Money is essentially a control system for coordinating what is produced and
who gets it (as a form of rationing). Kibbutzim and other communal efforts
spend a lot of time discussing things (enormous time in public discussions)
because discussion is replacing money (or, rather, private decisions about
spending money) as the control system for what the community emphasizes in
how people spend their time. Discussions can consider externalities (both
positive and negative external costs) in ways that money can't. In that
sense email and web pages and even twitters are a replacement for money as a
control system for economic activity. Remember, there was a time before the
formalism of money, when stuff still got made and children got raised. So,
it is not clear how important money is anymore when you have the internet
for discussions of what to do and how to do it.

The GNU GPL copy-left license is a "constitution" for cooperation and
collaboration (share and share-alike). There may be other licenses that
work, and it may have issues, but it has been effective. So, it is more than
a license for others to use your work; it is saying how a community can work
together. Non-copyleft licenses like the BSD license need more social
organization or cultural values to replace what the GPL provides as a formal
structure. Although again, it is not clear if you need the formalism of the
GPL when you have the internet to propagate culture and have such
discussions.
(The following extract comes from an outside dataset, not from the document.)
Calculated properties

Task: estimate the SG4 result for Ti6Ga2Se in Fm-3m.
Answer: Poisson's ratio (Voigt–Reuss–Hill average) 0.343, aggregate compressional wave velocity VP 5.568 km/s, S-wave velocity of the polycrystalline material 2.725 km/s and elastic Debye temperature θD 352.0 K

Task: estimate the DFT (r2SCAN) result for Cs2ScRuO6 in Fm-3m.
Answer: Poisson's ratio (Voigt–Reuss–Hill average) 0.299, aggregate compressional wave velocity VP 5.936 km/s, S-wave velocity of the polycrystalline material 3.176 km/s and elastic Debye temperature θD 438.0 K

Unfortunately, the GPL is incompatible with many other
licenses, and to some extent, the GPL is incompatible with itself, given it
has fragmented into dozens of somewhat incompatible licenses (for example,
you can't use regular GPL 2 code in a GPL 3 project, or GPL 3 with a
classpath exception code in LGPL project, etc.) which is part of the problem
of trying to use a formalism like a license or like money to handle complex
social issues about identity and community and equity and charity and so on.

We can't systematically rethink how things are produced cradle-to-cradle
http://www.storyofstuff.com/
without having open access to the *designs* of the means of production.
(Thus, the need for "open manufacturing" as part of moving forward.)

There are also good points to the current system we should not deny. One is
Julian Simon's point as the human imagination as the "ultimate resource",
inventing new resources as there is a perceived need for them or to
substitute for other resources get scarcer (one can argue about whether
money is the best way to perceive needs). Another is that there has been
increases in efficient production of things and there has been increases in
better design for less resource use driven by the current economic system.
Whether we could have had those improvements under other economic frameworks
is a different issue. The "Story of Stuff" video misses out on acknowledging
those good points, but if you want to bring many people on board a movement
for change, you need to acknowledge those ideas about the current situation,
otherwise you risk being dismissed as unknowing or unappreciative.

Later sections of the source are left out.